Re: [R] Impaired boxplot functionality - mean instead of median

From: P Ehlers <>
Date: Fri 02 Dec 2005 - 03:57:38 EST

I'd like to add two comments to Martin's sensible response.

  1. I've seen several intro-stats textbooks that define a boxplot to have whiskers to the extreme data values and then define Tukey's boxplot as a "modified" boxplot. I wish authors wouldn't do that.
  2. I've also seen boxplots used for sample sizes as small as -- are you ready for it? -- n = 2!! (Admittedly, only in plots comparing several groups.) The help page for stripchart() points out that stripcharts "are a good alternative to boxplots when sample sizes are small". My own rule-of-thumb: n > 20 for single boxplots, n > 12 for multiple boxplots.

Peter Ehlers

Martin Maechler wrote:

> Boxplots were invented by John W. Tukey and I think should be
> counted among the top "small but smart" achievements from the
> 20th century. Very wisely he did *not* use mean and standard deviations.

Required work:
• 1. Which statements about n, each a symbol with a number, appear in the boxplot message? List all of them.
• 2. What do several intro-stats textbooks call Tukey's boxplot, according to the boxplot message?
• 3. Why does Martin Maechler, as quoted in the boxplot message, describe Tukey as having acted "Very wisely"? Explain in one or two sentences.

Information shown:
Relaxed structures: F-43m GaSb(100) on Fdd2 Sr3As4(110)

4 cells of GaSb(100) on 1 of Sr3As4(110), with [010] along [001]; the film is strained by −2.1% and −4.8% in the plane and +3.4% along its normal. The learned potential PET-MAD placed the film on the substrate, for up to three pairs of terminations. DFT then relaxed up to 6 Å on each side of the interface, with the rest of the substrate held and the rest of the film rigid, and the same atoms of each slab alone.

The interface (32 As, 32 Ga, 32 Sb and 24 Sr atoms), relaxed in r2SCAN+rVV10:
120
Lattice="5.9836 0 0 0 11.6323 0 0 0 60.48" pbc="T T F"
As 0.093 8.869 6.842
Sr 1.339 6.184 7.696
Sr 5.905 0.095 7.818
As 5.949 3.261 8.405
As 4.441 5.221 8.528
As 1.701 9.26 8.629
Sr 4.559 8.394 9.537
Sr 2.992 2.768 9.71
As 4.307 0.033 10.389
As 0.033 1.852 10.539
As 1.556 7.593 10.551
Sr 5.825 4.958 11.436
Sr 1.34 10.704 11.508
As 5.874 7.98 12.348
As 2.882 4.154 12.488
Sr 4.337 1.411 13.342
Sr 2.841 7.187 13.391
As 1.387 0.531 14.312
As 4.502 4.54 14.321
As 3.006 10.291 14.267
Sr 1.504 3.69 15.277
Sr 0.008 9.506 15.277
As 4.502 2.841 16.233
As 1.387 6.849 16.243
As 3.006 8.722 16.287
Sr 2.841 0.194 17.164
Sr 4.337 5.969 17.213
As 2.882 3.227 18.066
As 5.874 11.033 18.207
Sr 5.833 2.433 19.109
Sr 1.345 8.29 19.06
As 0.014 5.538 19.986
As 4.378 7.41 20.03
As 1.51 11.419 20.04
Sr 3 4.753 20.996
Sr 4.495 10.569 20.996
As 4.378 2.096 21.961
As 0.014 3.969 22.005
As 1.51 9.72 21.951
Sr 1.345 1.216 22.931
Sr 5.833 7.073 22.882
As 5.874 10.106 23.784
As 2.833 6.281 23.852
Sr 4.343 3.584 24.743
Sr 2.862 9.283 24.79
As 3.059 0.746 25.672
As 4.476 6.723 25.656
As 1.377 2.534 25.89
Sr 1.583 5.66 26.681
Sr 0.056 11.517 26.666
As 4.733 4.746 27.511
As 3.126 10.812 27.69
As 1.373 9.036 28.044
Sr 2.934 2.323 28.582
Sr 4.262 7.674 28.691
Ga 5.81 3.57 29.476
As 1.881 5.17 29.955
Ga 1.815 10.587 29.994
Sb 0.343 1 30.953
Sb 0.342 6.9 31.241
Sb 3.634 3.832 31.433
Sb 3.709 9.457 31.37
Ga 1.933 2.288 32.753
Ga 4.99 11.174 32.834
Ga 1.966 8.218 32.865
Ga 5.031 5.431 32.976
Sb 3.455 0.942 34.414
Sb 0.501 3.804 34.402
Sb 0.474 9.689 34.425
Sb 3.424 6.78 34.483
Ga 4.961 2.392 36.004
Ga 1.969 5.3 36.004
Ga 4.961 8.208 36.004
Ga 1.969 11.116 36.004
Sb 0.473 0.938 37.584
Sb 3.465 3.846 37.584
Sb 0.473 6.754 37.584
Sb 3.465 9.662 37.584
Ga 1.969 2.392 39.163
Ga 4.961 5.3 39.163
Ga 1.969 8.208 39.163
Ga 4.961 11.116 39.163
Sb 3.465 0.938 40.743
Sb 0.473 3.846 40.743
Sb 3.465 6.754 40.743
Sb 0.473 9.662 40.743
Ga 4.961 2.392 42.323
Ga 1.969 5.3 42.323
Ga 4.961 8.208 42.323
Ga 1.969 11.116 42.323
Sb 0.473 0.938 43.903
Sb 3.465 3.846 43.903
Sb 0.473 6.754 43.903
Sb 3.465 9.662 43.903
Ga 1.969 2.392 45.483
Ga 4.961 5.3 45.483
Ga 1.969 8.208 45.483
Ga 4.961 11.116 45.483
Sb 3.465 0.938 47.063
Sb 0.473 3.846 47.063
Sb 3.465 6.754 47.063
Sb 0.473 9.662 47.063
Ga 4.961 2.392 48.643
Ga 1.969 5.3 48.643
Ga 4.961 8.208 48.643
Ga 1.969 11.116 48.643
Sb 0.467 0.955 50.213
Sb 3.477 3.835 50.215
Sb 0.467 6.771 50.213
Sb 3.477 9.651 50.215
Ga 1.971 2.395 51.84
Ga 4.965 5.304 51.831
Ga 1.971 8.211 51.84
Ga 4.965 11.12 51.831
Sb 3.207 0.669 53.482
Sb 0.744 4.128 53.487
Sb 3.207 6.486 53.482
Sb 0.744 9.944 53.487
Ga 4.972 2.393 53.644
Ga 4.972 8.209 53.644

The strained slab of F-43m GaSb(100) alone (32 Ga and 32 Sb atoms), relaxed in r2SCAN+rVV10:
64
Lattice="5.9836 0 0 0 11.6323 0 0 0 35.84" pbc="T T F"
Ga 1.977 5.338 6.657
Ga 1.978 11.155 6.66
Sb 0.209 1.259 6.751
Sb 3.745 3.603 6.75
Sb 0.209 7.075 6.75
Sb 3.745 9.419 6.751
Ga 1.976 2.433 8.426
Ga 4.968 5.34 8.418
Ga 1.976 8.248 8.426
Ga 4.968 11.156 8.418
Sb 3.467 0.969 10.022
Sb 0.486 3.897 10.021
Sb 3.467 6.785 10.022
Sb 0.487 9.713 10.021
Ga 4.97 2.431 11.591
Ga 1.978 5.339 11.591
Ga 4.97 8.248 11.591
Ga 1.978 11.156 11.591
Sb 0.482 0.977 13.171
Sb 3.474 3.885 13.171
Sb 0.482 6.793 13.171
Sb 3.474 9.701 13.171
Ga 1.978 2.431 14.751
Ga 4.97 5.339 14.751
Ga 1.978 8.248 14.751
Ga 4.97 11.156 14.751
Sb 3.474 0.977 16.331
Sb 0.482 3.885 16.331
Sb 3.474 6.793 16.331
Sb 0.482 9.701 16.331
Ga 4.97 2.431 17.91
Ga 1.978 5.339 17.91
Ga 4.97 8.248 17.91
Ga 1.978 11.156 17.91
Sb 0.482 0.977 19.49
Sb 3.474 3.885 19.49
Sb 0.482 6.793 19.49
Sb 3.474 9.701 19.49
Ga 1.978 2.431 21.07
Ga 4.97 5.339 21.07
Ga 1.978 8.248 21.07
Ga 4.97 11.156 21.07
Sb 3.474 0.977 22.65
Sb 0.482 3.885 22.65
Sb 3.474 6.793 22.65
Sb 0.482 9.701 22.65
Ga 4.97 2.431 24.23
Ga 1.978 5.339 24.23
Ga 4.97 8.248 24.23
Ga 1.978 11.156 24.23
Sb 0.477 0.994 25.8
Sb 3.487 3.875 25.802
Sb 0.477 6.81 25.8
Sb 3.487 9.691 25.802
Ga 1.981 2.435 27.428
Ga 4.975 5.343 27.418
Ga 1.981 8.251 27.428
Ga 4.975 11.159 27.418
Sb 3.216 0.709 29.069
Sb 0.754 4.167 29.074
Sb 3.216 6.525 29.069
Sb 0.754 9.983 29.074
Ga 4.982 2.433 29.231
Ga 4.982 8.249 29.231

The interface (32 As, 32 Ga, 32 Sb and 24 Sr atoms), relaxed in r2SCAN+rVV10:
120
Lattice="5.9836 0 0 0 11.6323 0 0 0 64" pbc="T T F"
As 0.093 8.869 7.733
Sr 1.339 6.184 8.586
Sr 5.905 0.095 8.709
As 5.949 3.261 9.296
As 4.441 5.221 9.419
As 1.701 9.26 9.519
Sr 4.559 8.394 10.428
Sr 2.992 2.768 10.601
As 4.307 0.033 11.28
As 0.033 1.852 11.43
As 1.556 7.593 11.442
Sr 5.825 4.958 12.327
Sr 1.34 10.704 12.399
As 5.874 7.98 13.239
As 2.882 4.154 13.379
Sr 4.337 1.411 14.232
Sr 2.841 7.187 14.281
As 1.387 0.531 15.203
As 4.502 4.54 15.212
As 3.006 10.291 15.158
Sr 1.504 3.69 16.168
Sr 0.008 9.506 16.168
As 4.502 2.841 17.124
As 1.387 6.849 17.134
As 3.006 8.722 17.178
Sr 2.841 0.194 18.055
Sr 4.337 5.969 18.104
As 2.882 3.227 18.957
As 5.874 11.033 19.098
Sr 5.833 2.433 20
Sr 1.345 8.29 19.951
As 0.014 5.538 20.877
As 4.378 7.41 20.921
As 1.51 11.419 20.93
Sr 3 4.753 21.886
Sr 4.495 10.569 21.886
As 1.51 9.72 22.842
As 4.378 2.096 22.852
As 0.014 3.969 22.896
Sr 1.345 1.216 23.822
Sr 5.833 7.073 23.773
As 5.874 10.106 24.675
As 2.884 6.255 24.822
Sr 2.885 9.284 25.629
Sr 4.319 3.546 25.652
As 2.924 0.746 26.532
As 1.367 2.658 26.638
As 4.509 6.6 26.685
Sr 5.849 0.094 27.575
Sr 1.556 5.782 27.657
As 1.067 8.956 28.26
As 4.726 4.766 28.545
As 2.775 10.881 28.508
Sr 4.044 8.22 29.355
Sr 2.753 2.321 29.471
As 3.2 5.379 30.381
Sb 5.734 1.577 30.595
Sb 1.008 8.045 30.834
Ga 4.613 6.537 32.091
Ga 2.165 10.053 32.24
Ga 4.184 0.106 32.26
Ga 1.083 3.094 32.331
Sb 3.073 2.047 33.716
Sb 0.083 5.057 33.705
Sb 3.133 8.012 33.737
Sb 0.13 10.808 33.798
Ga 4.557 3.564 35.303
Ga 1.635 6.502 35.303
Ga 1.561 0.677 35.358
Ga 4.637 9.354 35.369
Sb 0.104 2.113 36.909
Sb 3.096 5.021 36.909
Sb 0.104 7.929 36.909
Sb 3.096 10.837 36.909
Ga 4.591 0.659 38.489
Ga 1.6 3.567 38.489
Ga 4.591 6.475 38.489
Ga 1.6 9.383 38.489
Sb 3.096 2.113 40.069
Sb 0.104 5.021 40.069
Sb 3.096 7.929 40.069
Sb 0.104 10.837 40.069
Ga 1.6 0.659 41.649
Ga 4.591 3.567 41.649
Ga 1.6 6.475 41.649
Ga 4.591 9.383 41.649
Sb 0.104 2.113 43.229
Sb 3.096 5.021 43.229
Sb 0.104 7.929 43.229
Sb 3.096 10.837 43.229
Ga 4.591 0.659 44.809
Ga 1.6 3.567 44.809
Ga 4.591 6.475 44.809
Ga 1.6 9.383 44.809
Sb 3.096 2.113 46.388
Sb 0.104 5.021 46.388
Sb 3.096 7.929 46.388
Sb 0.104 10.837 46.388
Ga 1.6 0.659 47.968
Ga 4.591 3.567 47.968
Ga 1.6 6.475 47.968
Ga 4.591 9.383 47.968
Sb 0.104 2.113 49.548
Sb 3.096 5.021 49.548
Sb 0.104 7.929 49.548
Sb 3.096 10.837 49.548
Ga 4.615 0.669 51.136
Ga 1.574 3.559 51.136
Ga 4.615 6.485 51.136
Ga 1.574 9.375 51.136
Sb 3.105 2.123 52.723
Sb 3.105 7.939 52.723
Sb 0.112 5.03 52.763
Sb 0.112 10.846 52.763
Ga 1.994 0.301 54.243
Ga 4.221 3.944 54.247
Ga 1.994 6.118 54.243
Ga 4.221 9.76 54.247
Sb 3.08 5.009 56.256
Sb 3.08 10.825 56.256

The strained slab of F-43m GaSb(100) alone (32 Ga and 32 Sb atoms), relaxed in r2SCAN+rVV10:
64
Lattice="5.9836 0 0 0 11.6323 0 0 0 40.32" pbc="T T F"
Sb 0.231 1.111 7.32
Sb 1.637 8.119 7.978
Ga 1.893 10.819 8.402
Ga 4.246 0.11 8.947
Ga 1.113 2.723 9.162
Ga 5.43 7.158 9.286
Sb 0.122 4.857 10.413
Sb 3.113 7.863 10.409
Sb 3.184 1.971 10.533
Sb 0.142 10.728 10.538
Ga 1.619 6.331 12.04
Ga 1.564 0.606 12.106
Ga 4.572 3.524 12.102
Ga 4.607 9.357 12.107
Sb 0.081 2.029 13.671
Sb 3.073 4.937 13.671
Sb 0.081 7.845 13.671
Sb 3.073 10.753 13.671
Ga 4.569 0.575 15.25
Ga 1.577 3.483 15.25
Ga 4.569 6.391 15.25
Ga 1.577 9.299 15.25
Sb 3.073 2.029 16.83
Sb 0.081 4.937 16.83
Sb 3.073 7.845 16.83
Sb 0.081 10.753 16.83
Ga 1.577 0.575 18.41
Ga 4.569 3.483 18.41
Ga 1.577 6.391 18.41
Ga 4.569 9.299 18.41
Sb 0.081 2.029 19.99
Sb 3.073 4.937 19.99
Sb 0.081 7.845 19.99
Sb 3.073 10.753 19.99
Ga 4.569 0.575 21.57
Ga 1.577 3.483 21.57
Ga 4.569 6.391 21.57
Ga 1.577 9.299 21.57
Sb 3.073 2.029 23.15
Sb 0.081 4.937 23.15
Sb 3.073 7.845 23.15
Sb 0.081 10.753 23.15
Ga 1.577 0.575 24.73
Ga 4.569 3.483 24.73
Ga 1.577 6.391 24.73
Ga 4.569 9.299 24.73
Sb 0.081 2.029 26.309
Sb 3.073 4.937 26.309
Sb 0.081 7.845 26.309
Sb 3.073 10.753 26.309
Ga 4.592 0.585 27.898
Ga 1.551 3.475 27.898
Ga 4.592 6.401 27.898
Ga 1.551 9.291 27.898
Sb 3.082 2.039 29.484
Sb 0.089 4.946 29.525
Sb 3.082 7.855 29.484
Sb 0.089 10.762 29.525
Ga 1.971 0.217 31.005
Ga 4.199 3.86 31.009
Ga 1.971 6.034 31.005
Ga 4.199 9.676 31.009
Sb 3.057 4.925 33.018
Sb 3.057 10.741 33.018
...
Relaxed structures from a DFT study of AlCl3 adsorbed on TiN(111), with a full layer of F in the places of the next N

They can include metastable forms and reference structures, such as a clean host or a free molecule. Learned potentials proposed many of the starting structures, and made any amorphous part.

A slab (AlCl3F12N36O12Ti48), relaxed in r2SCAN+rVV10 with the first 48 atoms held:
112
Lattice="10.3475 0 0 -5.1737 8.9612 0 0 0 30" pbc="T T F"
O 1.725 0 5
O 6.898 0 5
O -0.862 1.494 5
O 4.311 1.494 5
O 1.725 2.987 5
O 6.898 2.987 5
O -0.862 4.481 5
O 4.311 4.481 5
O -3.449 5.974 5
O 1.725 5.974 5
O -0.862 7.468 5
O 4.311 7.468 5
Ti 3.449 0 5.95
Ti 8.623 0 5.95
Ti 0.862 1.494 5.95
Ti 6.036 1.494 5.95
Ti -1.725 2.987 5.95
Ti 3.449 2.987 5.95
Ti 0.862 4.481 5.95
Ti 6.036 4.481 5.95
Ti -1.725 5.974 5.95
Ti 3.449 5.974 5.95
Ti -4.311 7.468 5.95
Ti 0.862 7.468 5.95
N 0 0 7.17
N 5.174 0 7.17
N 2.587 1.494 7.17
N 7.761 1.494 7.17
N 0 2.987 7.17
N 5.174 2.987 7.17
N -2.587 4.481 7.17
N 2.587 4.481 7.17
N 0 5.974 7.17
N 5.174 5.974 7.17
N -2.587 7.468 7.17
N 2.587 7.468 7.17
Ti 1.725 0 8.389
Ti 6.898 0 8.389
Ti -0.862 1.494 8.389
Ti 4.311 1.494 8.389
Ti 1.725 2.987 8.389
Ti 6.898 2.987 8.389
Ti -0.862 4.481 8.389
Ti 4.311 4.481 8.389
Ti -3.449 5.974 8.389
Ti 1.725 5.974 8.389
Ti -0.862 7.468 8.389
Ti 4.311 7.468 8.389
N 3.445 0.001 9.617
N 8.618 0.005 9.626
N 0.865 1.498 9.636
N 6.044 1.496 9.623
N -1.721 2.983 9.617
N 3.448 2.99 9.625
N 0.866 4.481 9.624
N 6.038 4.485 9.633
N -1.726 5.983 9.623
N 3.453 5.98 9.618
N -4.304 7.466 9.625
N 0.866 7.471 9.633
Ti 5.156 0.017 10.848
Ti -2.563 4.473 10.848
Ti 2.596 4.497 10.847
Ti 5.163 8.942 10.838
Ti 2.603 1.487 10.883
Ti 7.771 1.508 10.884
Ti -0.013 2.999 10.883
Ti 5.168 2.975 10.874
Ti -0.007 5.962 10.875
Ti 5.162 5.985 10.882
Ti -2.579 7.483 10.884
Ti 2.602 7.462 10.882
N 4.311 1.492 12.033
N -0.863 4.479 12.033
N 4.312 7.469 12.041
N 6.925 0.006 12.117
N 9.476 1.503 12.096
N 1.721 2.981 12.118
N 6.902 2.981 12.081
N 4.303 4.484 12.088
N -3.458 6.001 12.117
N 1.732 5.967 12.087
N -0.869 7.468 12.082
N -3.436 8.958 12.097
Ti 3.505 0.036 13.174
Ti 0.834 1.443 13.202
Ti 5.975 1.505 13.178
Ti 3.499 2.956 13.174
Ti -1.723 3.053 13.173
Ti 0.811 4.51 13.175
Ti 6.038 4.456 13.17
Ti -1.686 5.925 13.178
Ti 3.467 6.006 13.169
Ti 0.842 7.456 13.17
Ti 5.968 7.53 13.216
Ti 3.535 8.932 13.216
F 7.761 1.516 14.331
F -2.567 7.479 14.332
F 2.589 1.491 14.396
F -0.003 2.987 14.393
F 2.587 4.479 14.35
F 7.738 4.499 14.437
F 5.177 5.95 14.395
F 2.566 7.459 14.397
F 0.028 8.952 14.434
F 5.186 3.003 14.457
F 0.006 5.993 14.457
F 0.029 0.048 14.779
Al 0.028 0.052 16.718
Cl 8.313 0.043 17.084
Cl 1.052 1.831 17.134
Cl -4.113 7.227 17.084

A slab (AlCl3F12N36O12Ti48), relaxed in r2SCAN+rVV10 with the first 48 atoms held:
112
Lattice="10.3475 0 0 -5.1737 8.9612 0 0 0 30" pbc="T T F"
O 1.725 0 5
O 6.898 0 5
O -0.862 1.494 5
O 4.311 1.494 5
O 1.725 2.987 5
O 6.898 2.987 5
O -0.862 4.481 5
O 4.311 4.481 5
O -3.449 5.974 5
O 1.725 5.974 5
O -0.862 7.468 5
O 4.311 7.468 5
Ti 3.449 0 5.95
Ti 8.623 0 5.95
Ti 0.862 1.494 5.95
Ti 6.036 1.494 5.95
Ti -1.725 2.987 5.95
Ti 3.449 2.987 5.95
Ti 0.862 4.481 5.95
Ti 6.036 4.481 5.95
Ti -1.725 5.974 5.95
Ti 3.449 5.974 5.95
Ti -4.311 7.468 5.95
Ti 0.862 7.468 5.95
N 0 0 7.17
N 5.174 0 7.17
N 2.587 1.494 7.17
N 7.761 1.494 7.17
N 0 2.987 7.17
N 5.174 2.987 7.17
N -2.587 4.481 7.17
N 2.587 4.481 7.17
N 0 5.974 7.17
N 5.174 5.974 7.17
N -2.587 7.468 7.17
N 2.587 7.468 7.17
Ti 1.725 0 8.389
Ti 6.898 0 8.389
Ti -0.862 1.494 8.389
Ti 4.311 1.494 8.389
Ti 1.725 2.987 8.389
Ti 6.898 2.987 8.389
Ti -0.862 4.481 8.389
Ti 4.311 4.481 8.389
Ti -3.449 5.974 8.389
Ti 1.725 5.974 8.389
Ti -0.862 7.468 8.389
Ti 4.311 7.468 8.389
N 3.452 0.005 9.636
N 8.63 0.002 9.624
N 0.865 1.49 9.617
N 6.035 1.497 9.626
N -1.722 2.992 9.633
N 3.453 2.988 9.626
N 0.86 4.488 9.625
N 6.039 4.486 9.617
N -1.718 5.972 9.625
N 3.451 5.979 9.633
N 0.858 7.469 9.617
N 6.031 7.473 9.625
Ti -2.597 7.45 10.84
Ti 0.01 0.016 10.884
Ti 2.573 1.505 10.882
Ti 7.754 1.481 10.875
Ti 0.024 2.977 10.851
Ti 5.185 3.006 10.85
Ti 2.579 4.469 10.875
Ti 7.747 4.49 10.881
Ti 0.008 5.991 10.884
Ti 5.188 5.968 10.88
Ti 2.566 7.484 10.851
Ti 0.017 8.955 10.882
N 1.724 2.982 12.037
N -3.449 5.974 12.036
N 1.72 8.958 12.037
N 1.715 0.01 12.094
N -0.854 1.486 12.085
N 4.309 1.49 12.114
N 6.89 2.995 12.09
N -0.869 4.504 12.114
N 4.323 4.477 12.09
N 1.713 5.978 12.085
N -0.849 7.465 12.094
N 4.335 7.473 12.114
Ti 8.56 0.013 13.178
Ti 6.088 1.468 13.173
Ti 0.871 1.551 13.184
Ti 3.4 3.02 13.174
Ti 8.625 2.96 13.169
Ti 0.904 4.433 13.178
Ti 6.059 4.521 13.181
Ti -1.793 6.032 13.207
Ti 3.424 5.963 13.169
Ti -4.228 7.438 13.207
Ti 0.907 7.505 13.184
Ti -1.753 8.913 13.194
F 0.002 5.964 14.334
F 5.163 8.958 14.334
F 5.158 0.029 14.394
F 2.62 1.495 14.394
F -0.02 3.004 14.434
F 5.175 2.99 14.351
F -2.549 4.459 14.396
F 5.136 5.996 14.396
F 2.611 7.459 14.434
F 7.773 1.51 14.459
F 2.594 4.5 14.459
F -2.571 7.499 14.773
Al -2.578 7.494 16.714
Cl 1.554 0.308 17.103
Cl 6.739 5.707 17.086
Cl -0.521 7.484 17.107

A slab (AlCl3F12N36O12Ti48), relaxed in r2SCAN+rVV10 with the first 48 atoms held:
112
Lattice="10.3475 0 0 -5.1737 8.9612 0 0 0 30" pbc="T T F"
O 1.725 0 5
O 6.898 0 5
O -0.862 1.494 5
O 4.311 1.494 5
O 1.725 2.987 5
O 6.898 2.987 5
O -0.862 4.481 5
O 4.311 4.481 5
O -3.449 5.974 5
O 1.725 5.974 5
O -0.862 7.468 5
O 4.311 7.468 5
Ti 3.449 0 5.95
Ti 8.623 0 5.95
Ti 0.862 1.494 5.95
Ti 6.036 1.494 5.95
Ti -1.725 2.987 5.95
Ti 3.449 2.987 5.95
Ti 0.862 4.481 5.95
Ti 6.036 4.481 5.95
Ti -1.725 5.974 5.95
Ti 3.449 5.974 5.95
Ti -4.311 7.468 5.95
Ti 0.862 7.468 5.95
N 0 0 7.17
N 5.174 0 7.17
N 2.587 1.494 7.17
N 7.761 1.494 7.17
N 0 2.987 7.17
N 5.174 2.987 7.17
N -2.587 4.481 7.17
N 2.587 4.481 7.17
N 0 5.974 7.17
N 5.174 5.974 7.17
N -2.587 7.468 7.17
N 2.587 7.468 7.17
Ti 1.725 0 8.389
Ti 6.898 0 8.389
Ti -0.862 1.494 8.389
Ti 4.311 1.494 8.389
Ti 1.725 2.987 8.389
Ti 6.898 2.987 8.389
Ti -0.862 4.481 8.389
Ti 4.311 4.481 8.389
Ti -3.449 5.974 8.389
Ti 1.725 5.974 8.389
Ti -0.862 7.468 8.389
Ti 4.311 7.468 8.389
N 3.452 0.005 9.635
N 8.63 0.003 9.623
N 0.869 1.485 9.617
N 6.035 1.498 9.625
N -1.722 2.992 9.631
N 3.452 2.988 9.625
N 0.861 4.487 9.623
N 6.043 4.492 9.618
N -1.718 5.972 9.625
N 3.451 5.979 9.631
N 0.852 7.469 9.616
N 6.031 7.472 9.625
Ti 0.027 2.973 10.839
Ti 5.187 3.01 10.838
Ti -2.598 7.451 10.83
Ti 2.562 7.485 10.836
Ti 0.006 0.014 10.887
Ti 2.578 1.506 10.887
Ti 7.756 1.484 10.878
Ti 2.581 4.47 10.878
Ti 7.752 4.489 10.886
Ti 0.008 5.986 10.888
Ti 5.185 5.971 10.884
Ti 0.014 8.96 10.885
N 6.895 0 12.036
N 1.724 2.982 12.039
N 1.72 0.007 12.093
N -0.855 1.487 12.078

Answers to the problems:
• 1.
- n = 2
- n > 20
- n > 12

• 2. A "modified" boxplot.

• 3. Tukey, who invented boxplots, did not use mean and standard deviations. Maechler calls that choice very wise.